Very sad to hear of the death of Lou Reed. I had the pleasure of taking his photo in 2007 for The Times, a bizarre but amazing experience.
It was the most nervous I’d ever been before a shoot. Lou, as well as being a keen photographer himself, was renowned to be awkward at the best of times and it was no secret that he didn’t much like journalists and the interview process. True to form, on his eventual arrival, he refused to sit on the chair that I’d found and certainly wouldn’t sit crossed-leg on the floor as I also suggested. He told me he would remain standing and would only be shot from the waist up and also insisted that I count one, two then three when I click the shutter. This I did of course but it seemed unnecessary as he did not move or change expression in any way.

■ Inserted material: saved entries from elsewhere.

hexagonal In3Ag3Cd2 (space group P-6m2, hexagonal) | PET-MAD-S 1.6 (machine-learned potential) | G_Hill 15.41 GPa | Hill Young's modulus E_H 42.59 GPa | elastic modulus C11 74.22 GPa | elastic modulus C12 54.11 GPa | elastic modulus C13 47.26 GPa | elastic modulus C33 99.63 GPa
hcp copper | EAM (force field) | G_Hill 42.55 GPa | Hill Young's modulus E_H 115.1 GPa | Poisson's ratio (Hill) 0.352 | polycrystalline longitudinal sound velocity 4.587 km/s | v_t (polycrystal) 2.191 km/s | Debye temperature (elastic) 321.3 K [experiment: Cu (Fm-3m): shear modulus = 48 GPa (polycrystal, 293 K), Poisson's ratio = 0.34 (polycrystal, 295 K), transverse speed of sound = 2325 m/s (293 K); Cu (fcc, Fm-3m): Young's modulus = 123 GPa, longitudinal speed of sound = 4.76 km/s; Cu (phase not stated): Debye temperature = 315 K (14 to 773 K, calorimetric, mean value fitted over temperature range)]
cubic Ge (germanium) (space group Ia-3, cubic) | PET-OMAD-S (machine-learned potential) | G_Hill 30.14 GPa | Hill Young's modulus E_H 77.50 GPa | ΔE relative to the 2H diamond structure 101.1 meV/atom | Poisson's ratio (Hill) 0.286 | Vickers hardness H_V from an empirical formula 4.551 GPa | polycrystalline longitudinal sound velocity 4.169 km/s [experiment: Ge (Fd-3m): microindentation hardness = 7.644 GPa, longitudinal speed of sound = 5400 m/s (low frequency); Ge (cubic, Fd-3m): Young's modulus = 130.3 GPa (298 K); Ge (diamond cubic, Fd-3m): Poisson's ratio = 0.278 (125 to 375 K); Ge (diamond, Fd-3m): shear modulus = 56.6 GPa (isotropic polycrystal average)]
trigonal ordered InP0.5As0.5 (space group P3m1, trigonal) | GFN1-xTB (tight binding) | G_Hill 19.69 GPa | Hill Young's modulus E_H 53.27 GPa | elastic modulus C11 88.47 GPa | elastic modulus C12 48.53 GPa | elastic modulus C13 40.45 GPa | elastic modulus C33 109.1 GPa
NbN (space group Fm-3m) | PET-OMAD-S (machine-learned potential) | G_Hill 168.0 GPa | Hill Young's modulus E_H 434.6 GPa | elastic modulus C11 688.1 GPa | elastic modulus C12 181.5 GPa | elastic modulus C44 126.9 GPa | Poisson's ratio (Hill) 0.293 [experiment: shear modulus = 165 GPa (Voigt average of elastic constants measured by neutron scattering), Young's modulus = 400 GPa (sound velocity), C11 = 608 GPa (295 K, neutron scattering), C12 = 134 GPa (295 K, neutron scattering), C44 = 117 GPa (295 K, neutron scattering), Poisson's ratio = 0.26 (sound velocity)]
Pt3Au (space group Pm-3m), on the lattice of Fe3Au | PET-OMat-S (machine-learned potential) | G_Hill 109.7 GPa | Hill Young's modulus E_H 308.5 GPa | elastic modulus C11 614.5 GPa | elastic modulus C12 514.8 GPa | elastic modulus C44 184.6 GPa | Poisson's ratio (Hill) 0.406
hexagonal LiBr (lithium bromide) (space group P63/mmc, hexagonal) | PET-OMAD-S+D3(BJ) (machine-learned potential) | G_Hill 20.80 GPa | Hill Young's modulus E_H 50.98 GPa | energy difference ΔE vs. the rock salt (B1) structure 7.01 meV/atom | Poisson's ratio (Hill) 0.226 | polycrystalline longitudinal sound velocity 3.891 km/s | v_t (polycrystal) 2.316 km/s [experiment: LiBr (Fm-3m): transverse speed of sound = 2.072 km/s (isotropic speed); LiBr (NaCl structure, Fm-3m): Young's modulus = 37.67 GPa (polycrystal, 298 K, Voigt-Reuss-Hill average of single-crystal constants, from single-crystal elastic constants), Poisson's ratio = 0.255 (polycrystal, 298 K, Voigt-Reuss-Hill average of single-crystal constants, from single-crystal elastic constants), longitudinal speed of sound = 3.622 km/s (polycrystal, derived from elastic constants and density, VRH average); LiBr (rock salt, Fm-3m): shear modulus = 14.7 GPa (300 K, Hill average of single-crystal elastic constants, ultrasonic pulse)]
trigonal InBSb2 (space group P3m1, trigonal) | PET-OMat-S (machine-learned potential) | G_Hill 16.20 GPa | Hill Young's modulus E_H 43.69 GPa | elastic modulus C11 60.71 GPa | elastic modulus C12 28.12 GPa | elastic modulus C13 50.82 GPa | elastic modulus C33 93.54 GPa
triclinic ordered Hf0.75Zr0.25O2 (space group P-1, triclinic) | SevenNet-l3i5 (machine-learned potential) | G_Hill 40.78 GPa | Hill Young's modulus E_H 113.3 GPa | highest zone-center phonon frequency of the computed cell 697.1 cm-1 | ΔE vs. Pmm2 order -0.595 meV/atom | Poisson's ratio (Hill) 0.389 | polycrystalline longitudinal sound velocity 4.943 km/s
cubic NiFeW6 (space group Pm-3, cubic) | SevenNet-l3i5 (machine-learned potential) | G_Hill 87.36 GPa | Hill Young's modulus E_H 232.6 GPa | elastic modulus C11 436.0 GPa | elastic modulus C12 126.1 GPa | elastic modulus C44 58.35 GPa | Poisson's ratio (Hill) 0.331
ST12 carbon | PBEsol | G_Hill 500.6 GPa | Hill Young's modulus E_H 1073 GPa | total-energy difference E − E_R-3 67.24 meV/atom | Poisson's ratio (Hill) 0.072 | Vickers hardness H_V from an empirical formula 75.58 GPa [experiment: C (Fd-3m): shear modulus = 534 GPa; C (diamond, Fd-3m): Young's modulus = 1100 GPa, Poisson's ratio = 0.07 (indenter), Knoop hardness = 7000 kgf/mm² (298 K)]
orthorhombic Co2Fe4Mn (space group Fmm2, orthorhombic) | MACE-MPA-0 (machine-learned potential) | G_Hill 82.92 GPa | Hill Young's modulus E_H 214.8 GPa
Sr3CoIrO6 (space group R-3c) | CHGNet 0.3.0 (machine-learned potential) | G_Hill 29.97 GPa | Hill Young's modulus E_H 80.88 GPa | elastic modulus C11 130.2 GPa | elastic modulus C12 71.40 GPa | elastic modulus C13 64.03 GPa | elastic modulus C33 146.7 GPa
ZrTi7N8 (space group C2/m) | PET-OMat-S (machine-learned potential) | G_Hill 146.4 GPa | Hill Young's modulus E_H 371.0 GPa
monoclinic Co3Fe4Mn (space group Pm, monoclinic) | PET-OMat-S (machine-learned potential) | G_Hill 84.95 GPa | Hill Young's modulus E_H 216.2 GPa | Poisson's ratio (Hill) 0.273 | polycrystalline longitudinal sound velocity 5.748 km/s | v_t (polycrystal) 3.213 km/s | Debye temperature (elastic) 472.1 K
trigonal ordered Mg0.5Zn0.5O (space group P3m1, trigonal) | PET-MAD-S 1.6 (machine-learned potential) | G_Hill 45.06 GPa | Hill Young's modulus E_H 121.3 GPa | total-energy difference E − E_Pmm2 -20.01 meV/atom
tetragonal Cd2HgSeTe2 (space group I-4m2, tetragonal) | WC | G_Hill 13.06 GPa | Hill Young's modulus E_H 36.07 GPa | elastic modulus C11 72.68 GPa | elastic modulus C12 32.59 GPa | elastic modulus C13 46.05 GPa | elastic modulus C33 60.54 GPa
orthorhombic MgTiO3 (magnesium titanate) (space group Imma, orthorhombic) | CHGNet 0.3.0 (machine-learned potential) | G_Hill 87.71 GPa | Hill Young's modulus E_H 226.9 GPa | Poisson's ratio (Hill) 0.294 | polycrystalline longitudinal sound velocity 8.857 km/s | v_t (polycrystal) 4.787 km/s | Debye temperature (elastic) 728.1 K [experiment: MgTiO3 (R-3): Debye temperature = 687 K (from elastic constants, from the density and sound velocities measured by Liebermann); MgTiO3 (ilmenite structure, R-3): longitudinal speed of sound = 8.38 km/s (polycrystal), transverse speed of sound = 4.49 km/s (polycrystal)]
hexagonal Hf2N2S (space group P63/mmc, hexagonal) | PET-OMAD-S (machine-learned potential) | G_Hill 75.96 GPa | Hill Young's modulus E_H 199.1 GPa | elastic modulus C11 295.1 GPa | elastic modulus C12 164.9 GPa | elastic modulus C13 99.56 GPa | elastic modulus C33 270.2 GPa
orthorhombic Cd3S2Se (space group Imm2, orthorhombic) | PBEsol | G_Hill 16.85 GPa | Hill Young's modulus E_H 46.09 GPa | Poisson's ratio (Hill) 0.368 | polycrystalline longitudinal sound velocity 3.953 km/s | v_t (polycrystal) 1.808 km/s
trigonal MgSiN2 (magnesium silicon nitride) (space group P3m1, trigonal) | PET-MAD-S 1.6 (machine-learned potential) | G_Hill 97.67 GPa | Hill Young's modulus E_H 242.3 GPa | elastic modulus C11 305.8 GPa | elastic modulus C12 99.24 GPa | elastic modulus C13 55.38 GPa | elastic modulus C33 369.0 GPa [experiment: MgSiN2 (Pna21): shear modulus = 113 GPa (powder), Young's modulus = 281 GPa (powder)]
hexagonal CuInS2 (copper indium sulfide) (space group P63/mmc, hexagonal) | SevenNet-0 (machine-learned potential) | G_Hill 13.03 GPa | Hill Young's modulus E_H 36.20 GPa | elastic modulus C11 62.68 GPa | elastic modulus C12 30.89 GPa | elastic modulus C13 42.46 GPa | elastic modulus C33 200.6 GPa
trigonal Zn3Hg3TeS2Se3 (space group P31m, trigonal) | Stillinger-Weber (force field) | G_Hill 26.34 GPa | Hill Young's modulus E_H 69.79 GPa | elastic modulus C11 103.7 GPa | elastic modulus C12 50.07 GPa | elastic modulus C13 45.44 GPa | elastic modulus C33 108.9 GPa
orthorhombic Al6VY (space group Cmcm, orthorhombic), Amm2 ordering, 100% unlike pairs | PET-OMAD-S (machine-learned potential) | G_Hill 62.00 GPa | Hill Young's modulus E_H 151.2 GPa | highest zone-center phonon frequency of the computed cell 369.4 cm-1 | ΔE vs. I4mm order 68.34 meV/atom | Poisson's ratio (Hill) 0.220 | polycrystalline longitudinal sound velocity 6.776 km/s
tetragonal ordered ZnSe0.5Te0.5 (space group P-4m2, tetragonal) | PET-OMat-S (machine-learned potential) | G_Hill 23.24 GPa | Hill Young's modulus E_H 59.96 GPa | elastic modulus C11 86.38 GPa | elastic modulus C12 19.50 GPa | elastic modulus C13 37.45 GPa | elastic modulus C33 66.21 GPa
monoclinic MgSiO3 (magnesium metasilicate) (space group C2/m, monoclinic) | MACE-MPA-0 (machine-learned potential) | G_Hill 57.28 GPa | Hill Young's modulus E_H 154.5 GPa | Poisson's ratio (Hill) 0.348 | polycrystalline longitudinal sound velocity 8.345 km/s | v_t (polycrystal) 4.026 km/s | Debye temperature (elastic) 637.6 K [experiment: MgSiO3 (Pnma): shear modulus = 177 GPa (Brillouin scattering); MgSiO3 (enstatite, Pbca): Debye temperature = 731 K (from elastic constants, from room-temperature mean sound velocity); MgSiO3 (orthorhombic): Poisson's ratio = 0.216 (single crystal, 298 K, Hill average from single-crystal elastic constants, Brillouin scattering); MgSiO3 (perovskite, Pnma): longitudinal speed of sound = 11.04 km/s (298 K, Brillouin scattering), transverse speed of sound = 6.53 km/s (298 K); MgSiO3 (phase not stated): Young's modulus = 90 GPa (ceramic)]
rhombohedral ordered In0.8Ga0.2As0.4Sb0.6 (space group R3m, rhombohedral) | PET-OMAD-S (machine-learned potential) | G_Hill 21.59 GPa | Hill Young's modulus E_H 55.93 GPa | elastic modulus C11 78.24 GPa | elastic modulus C12 30.26 GPa | elastic modulus C13 26.66 GPa | elastic modulus C33 85.91 GPa
hexagonal BP (boron phosphide) (space group P63/mmc, hexagonal) | LDA (remark: doubtful) | G_Hill 51.47 GPa | Hill Young's modulus E_H 125.7 GPa | elastic modulus C11 428.0 GPa | elastic modulus C12 115.8 GPa | elastic modulus C13 0.70 GPa | elastic modulus C33 28.65 GPa [experiment: BP (F-43m): shear modulus = 157 GPa (polycrystal, derived from nanoindentation modulus and X-ray bulk modulus), Young's modulus = 324 GPa]
NiSi2 (space group Fm-3m) | PET-OMAD-S (machine-learned potential) | G_Hill 49.16 GPa | Hill Young's modulus E_H 133.4 GPa | elastic modulus C11 215.5 GPa | elastic modulus C12 125.3 GPa | elastic modulus C44 52.08 GPa
tetragonal HfLaN2 (space group P4/mmm, tetragonal) | PET-OMat-S (machine-learned potential) | G_Hill 101.6 GPa | Hill Young's modulus E_H 255.5 GPa | elastic modulus C11 282.8 GPa | elastic modulus C12 138.8 GPa | elastic modulus C13 94.45 GPa | elastic modulus C33 358.2 GPa
rutile SnO2 (space group P42/mnm) | PBE | G_Hill 84.36 GPa | Hill Young's modulus E_H 217.7 GPa | elastic modulus C11 210.8 GPa | elastic modulus C12 142.1 GPa | elastic modulus C13 128.5 GPa [experiment: shear modulus = 101.8 GPa (rutile), Young's modulus = 236 GPa (298 K), C11 = 261.7 GPa (cassiterite (rutile structure), 298 K), C12 = 177 GPa (single crystal, ultrasonic pulse superposition), C13 = 155.5 GPa (single crystal)]
monoclinic Pt3PdGe2Si2 (space group Pm, monoclinic) | SevenNet-l3i5 (machine-learned potential) | G_Hill 27.82 GPa | Hill Young's modulus E_H 78.32 GPa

He also wanted to see each shot on the back of the camera so we ended up in a kind of creative stale-mate. One, two, three, show Lou the picture, hmmm he doesn’t seem to like it much but won’t move or do anything, oh well, one, two, three, one, two, thee. After a few painfully long minutes doing this I think he must have sensed my stressful state or just realised it was worth making an effort to get a decent picture, so he changed into his stage gear for that nights performance, and adopted a bit of rock star attitude. One, two, three, click. I had the picture and once he’d seen it, I was suddenly in the company of a surprisingly friendly Lou Reed who wanted to talk cameras and agreed to have his picture taken with me while adopting what he called a RUN DMC pose. (This is now framed and proudly on show in my downstairs toilet).
Then straight back to grumpy mode, he made the nice lady interviewer cry, accusing her of not listening properly to his new album of ambient tai chi music. I didn’t care though, I was basking in the warm glow of having bonded (for a few minutes) with a true rock legend.